Bang Bang: Bodies Beautiful

Posted on the 03 October 2014 by Haricharanpudipeddi @pudiharicharan

Movie: Bang Bang

Director: Siddharth Anand

Cast: Hrithik Roshan, Katrina Kaif, Danny Denzongpa, Jaaved Jaffery, Pawan Malhotra, Jimmy Shergill, Deepti Naval

Rating: **1/2

Bang Bang is a film that flaunts its resources so openly that even blood stains resemble red-coloured pearls. Nevertheless, Hrithik and Katrina are in the film for the very same reason. After every action sequence that sounds so harmonious to the ears, we get a glimpse of how perfect they look in their lavish attires in a foreign resort. Knight and Day, in its Hollywood version too, was a hardcore commercial film at heart that possessed the spirit of a potboiler in an Indian scenario. It’s a matter of little surprise that the producers took a move to cater the outing to Bollywood audiences as well. The result does a yeoman’s service to the original Tom Cruise-Cameron Diaz starrer in terms of its loyalty, however giving it an expected revenge drama turn and dragging it to two and a half hours.

We land up in a film where a girl is so desperate to find her man, who resorts to an online dating site that fixes blind dates for like minded strangers. She’s Harleen, a Bollywoody Punjabi housed along with a Kirron Kher-like talkative grandma, and has a mundane life, where her dreams supposedly stay only in the place they originate from. Intentionally ‘dumbing’ down her to be a bank receptionist, the writers do their homework well in embedding the foolishness quotient that female roles continue to bear in every other release.

In terms of the action sequences, the excuse to showcase extravagance is utilized within the confines of all the five universal elements of air, sky, water, fire and land. The film’s primary savior turns out to be Abbas Tyrewala’s tongue-in-cheek one liners that serve good to mask the otherwise-staleness on display.

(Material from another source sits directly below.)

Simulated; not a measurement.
{"formula": "ZrRuI6", "space_group": "P31m", "property": "spin–orbit splittings at the band edges", "method": {"name": "r²SCAN with spin–orbit coupling", "program": "dft", "known_error": "In our tests on 11 semiconductors with no atom heavier than tellurium, r²SCAN's split-off energies were typically 5% under the measured ones (in Carrier and Wei, arXiv:cond-mat/0403409), while its gaps are usually too narrow, and its spin splittings have had only one test against measurement (Sakano et al., arXiv:1205.3005)."}, "notes": ["The bands, and so the gap, were made self-consistent with spin–orbit coupling, with no atom moved.", "Coordinates of k are in the reciprocal axes of the conventional cell.", "The remaining notes are on the crystal's structure and ground state.", "The gap of a halide in r²SCAN+rVV10 is typically 25 to 35% too narrow, by our tests."], "structure": {"cell": {"a": 7.156, "c": 6.488}, "sites": [["Zr", "1a", 0, 0, 0], ["Ru", "1a", 0, 0, 0.4599], ["I", "3c", 0.3083, 0, 0.7101], ["I", "3c", 0.6742, 0, 0.2412]], "relaxed_in": "r²SCAN+rVV10", "starting_structure": "a guess, made by putting other elements into another crystal's structure, and relaxing or resizing it with learned potentials"}, "values": {"r²SCAN_gap_without_the_coupling_eV": 1.39, "r²SCAN_gap_with_the_coupling_eV": 1.34, "valence_top_at": "near k = (0.17, 0, 0.5)", "conduction_bottom_at": "M", "valence_spin_splitting_meV": 31, "valence_spin_splitting_coefficient_α_eV_Å": 0.1, "conduction_spin_splitting_meV": 0, "conduction_spin_splitting_coefficient_α_eV_Å": "under 0.05"}, "ground_state": {"method": "r²SCAN+rVV10", "program": "dft", "energy_above_hull_meV_per_atom": 0, "magnetic_order": "none"}, "notes_on_the_results": {"notes": ["Without the coupling, neither edge is a threefold level that lies clear of the other bands, so no split-off energy is given.", "Spins at the valence edge: the band's two branches lie 31 meV apart. The edge lies 0.169 Å⁻¹ from A, where time reversal makes them meet, and 9.5 meV higher than the band there. Near A they part by 2αk, with a linear coefficient α of 0.10 eV Å across [0 0 1] and next to nothing along it. The two branches carry next to no spin. What they have is about 4% of a full spin, and its share on one axis, 50%, doesn't count.", "Spins at the conduction edge: the band's two branches lie within 1 meV of each other. Near M they have no splitting that is linear in k, or one with a coefficient under 0.05 eV Å. The fit gives about 0.014, which is too small to be resolved here."]}, "run_times": {"this_property": ["r²SCAN single point, 2 runs (8 atoms): 17 s (4×4×4 k-mesh) and 28 s (150 k-points) on 4 vCPUs (Intel Xeon).", "r²SCAN single point with band energies, 2 runs (8 atoms, 4×4×4 k-mesh): 24 s (bands at 15 k-points) and 30 s (bands at 49 k-points) on 4 vCPUs (Intel Xeon).", "r²SCAN+SOC single point with band energies (8 atoms, 4×4×4 k-mesh, with a search for the band edges over many further k-points): 16 s on 16 vCPUs (AMD EPYC).", "Together these used 11 vCPU-minutes."]}}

The so-called improvisation of needlessly throwing up vengeance and integrating an emotional angle into the story is indeed the narrative’s biggest pitfall. The climax arrives at a time where we’re exhausted of the nonsensical dimensions of the characters. We know that they shall go unhurt, almost untouched and return to opulence soon.

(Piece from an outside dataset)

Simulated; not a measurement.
{"title": "A matched pair for the selective deposition of Al₂O₃: AlMe₃, with SiMe₂(NMe₂)₂ as the inhibitor, on Ru(0001) and on Al₂O₃", "precursor": "AlMe₃ [trimethylaluminium]", "inhibitor": "SiMe₂(NMe₂)₂ [bis(dimethylamino)dimethylsilane]", "co-reactant": "H₂O [water]", "series": ["Selective deposition: each precursor, after SiMe₂(NMe₂)₂ [bis(dimethylamino)dimethylsilane], on two surfaces. The first is bare Ru(0001), and the second is amorphous Al₂O₃ with 7.2 OH per nm²", "Selective deposition: AlMe₃ [trimethylaluminium], after each inhibitor, on two surfaces. The first is bare Ru(0001), and the second is amorphous Al₂O₃ with 7.2 OH per nm²"], "method": "Plane-wave PAW DFT, on periodic slabs. Learned potentials quenched any glass and proposed the poses and paths, and r²SCAN+rVV10 refined the lowest, so it gives the structures, bond lengths and charges. The other functionals' energies are single points on those structures, with hybrids only where the slab has a gap. A lower pose or path may exist, and only a few sorts of first reaction were searched. On a layer those were up to three sorts at what is left of the surface, and one attack on the inhibitor.", "known_errors": "Such calculations failed our test of whether they predict a measured selectivity. A kinetic rule, which we fixed beforehand, turned their energies into a call of growth on one surface, on the other, or with no selectivity. It was right for 22 of 50 published cases (44%), where always saying “no selectivity” is right for 25. Of the 25 selective cases it got 6 and had 3 backwards, and it called 9 of the other 25 selective. Where all the functionals agreed it was right for 19 of 38. On 24 further cases it got 11, as does that same guess. This tests the slabs, the energies and that rule together, and says nothing of any one energy's accuracy. The simpler comparisons of rates that are given here weren't tested themselves, and neither they nor the methods' agreement should be read as a forecast of whether or where a film grows. Each surface is one small, ideal patch, which is taken to stay as it is. A rate is that of the most reactive site that was found, however scarce, so a face with few such sites can seem as reactive as one with many. Steps, grain boundaries, dirt, later reactions, the precursor's decomposition in the gas and the growth of nuclei are left out, so a ratio of first steps' rates isn't a film's selectivity. This method's transition states missed our check against measurements: r²SCAN+rVV10 put 18 of 19, mostly of small molecules on silicon and metals, lower against the gas than experiments do, and was off by 0.38 eV on average (76% of their mean size, or 3.7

Hrithik is an ideal-fit in spite of all the hypocrisy around, basically for his ease in making us buy his pointless justifications to Katrina to add weight to his acts. Siddharth Anand’s shift to action, from cheesy romantic comedies like Salaam Namaste and Anjaana Anjaani, is understandably amateurish, where his measure of romance, action and comedy goes for a toss. Bang Bang ends up being more ‘Body Body’ than ‘Action Action’.